I am still a worrier and I think I always will be. I've been trying to grow as a person and now a mama to be so that I don't sit worrying my days and nights away about everything. I don't only worry on the bad or stressful things, I also worry about the good things. It's a really weird cycle. As Kirby and I are going through so much change right now and have so many events, moving parts and things coming up in the future it's hard not to allow my mind to run constantly. I wanted to update this post that I wrote a year ago and add some tips on how I'm trying to worry less do more.
I saw this quote yesterday and it spoke to me, so I decided to write a post about why it did. I can't sit here and say that life has been so crazy lately or that I've hit some low point because that would be a lie. I have a husband, I have a home, I have food in front of me and I have a crazy big family backing me through it all. So what's the deal? Okay, so life in some ways has been crazy, but I don't even want to use that term anymore. This is my life. It's been in overdrive for the past 5+ years (maybe even longer) and I don't see it slowing down anytime soon. Life isn't crazy, life is just life.
I've been through crazy times. Times my world actually was spinning around me and everything seemed dark and grey. Times when I really questioned God and what he was doing to my life, but this isn't one of those times. So why am I worrying every day? Why do I put so much thought into everything I'm doing or posting or writing about? Why do I question every move I make or question why I'm doing something at all? It's a big waste of time and so exhausting. It's holding me back from my dreams and it's sucking the life right out of me. The life God gave me. The bright soul he intended for me to shine into the world. I, myself, am dimming it.
"WORRY DOESN'T CHANGE ANYTHING, PRAYER DOES"
If you've read one of my latest post How to Stay Positive in the Midst of Chaos you would know that I myself can fall in and out of being close to God. I don't forget about him, but I forget to utilize him. The power of prayer is life changing and without it I can't even imagine the person I would be. I tend to lose site of just how important prayer is when my life gets crazy because I focus so much on everything else. I sit up worrying at night about this or about that when I could be praying. I could be praying for help, I could be praying thanks for all I have and I could be praying to trust the way. The more and more I focus myself on Him the more I forget about my worries and understand the rue meaning of trust His path. It is so not easy to do and sometimes takes me repeating the same thing over and over again until I'm asleep, but it works.
I can still relate to what I wrote below. There are times I get annoyed that I can't focus more on prayer and I can't hear His voice as much as I want to, but He is there. He is always there. I've really been more so working on not losing touch with him ever. Whenever I lose touch is when it becomes more difficult to get back. Staying in the light always, even if it's just making sure your mind is there a few times a day, is what helps me. I wrote about starting my day with God in my last post 6 Tips for a Healthy Morning Routine and that has really worked with keeping my day on track and with less worry.

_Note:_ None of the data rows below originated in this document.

Formula & Space group & System & Method & Formation energy with Fermi level in mid gap [eV] \\
\hline
AgCuCdSiTe$_4$ & I$\bar{4}$, tetragonal & Li at the Cd position (LiCd), defect formation energy minimized over growth conditions & r2SCAN+rVV10 with HSE06 band edges & -0.06 \\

Computed values

Calculations on lithium aluminate (P3m1) with r2SCAN yield a formation energy of -2.9 eV/atom. In the lab, LiAlO2 (P41212) shows a formation enthalpy of -1190 kJ/mol (298 K, Kubaschewski's thermochemical tables).
Calculations on LaPdIn₄ (Cmcm) with r2SCAN yield a density of 8.08 g/cm³, an energy above competing phases of -14 meV/atom, a cohesive energy of 3.57 eV/atom and a states at Fermi level of 0.32 per eV per atom.
With PBE, from the Fermi surface, we obtain for Mn₂Fe₂N (P4/mmm) a mean plasma frequency of 2.72 eV.
Calculations on Bi₃SnO₇ (P1) (non-spin-polarized) with r²SCAN+rVV10 yield a formation energy of -1.5 eV/atom.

I've been praying a lot lately about this. Trying to get my head out of the dark place it decides to run to way too often. Praying is easy, at least for me, because I was raised on prayer, but listening to God is the more difficult part. Actually letting God into your heart and soul and listening to what his intentions are. Sometimes I get frustrated, which doesn't help my worrying. It's like I wish God could just yell something at me and then I think... Maybe he is and I'm just not listening hard enough. Prayer requires a lot of focus and if you're not focusing then how can you truly say you're praying? How can you really sit there and act as if you're putting your attention to God if you're just continuing to let your mind run?
"DO NOT FEAR, FOR I AM WITH YOU" - ISAIAH 41:10
Like I stated above & below, worry is still something I struggle with every day. As my life continues to change and we continue down this big adventure its hard not to. I feel so beyond blessed to be pregnant and to have the opportunity of welcoming a new child of God into the world, but boy oh boy does it come with worry. I worry if things will work out, I worry for a healthy baby and I already worry about God forbid something happening to my child. How crazy is that? But unlike below, I have come a long way. I no longer let myself wander deep into my mind like I did a year ago. I focus on being thankful for what I have and giving thanks for the life & new life God has blessed me with. I even focus on thanking God for the hardship or setbacks because with each small thing comes a lesson and a comes with growth. Giving thanks is truly the easiest way to ease your mind.
Worry is the biggest thing that gets me. I could tack it onto so many parts of my life it's not even funny. With worry comes doubt and with doubt comes lack of energy, lack of creativity and a lack of doing. All negatives. I need to live and I need to start acting on life because I've realized the more time I sit here worrying about something the less I am actually doing which means the less I am moving towards my dreams and the more I will continue to worry. It's a crazy vicious cycle that too many of us get stuck in. I've had enough of the worry and I've had enough of questioning myself, questioning what I'm doing or questioning how people are perceiving me. If you're like me and can relate to anything in this post then please take this with you... Start doing, start living and start praying!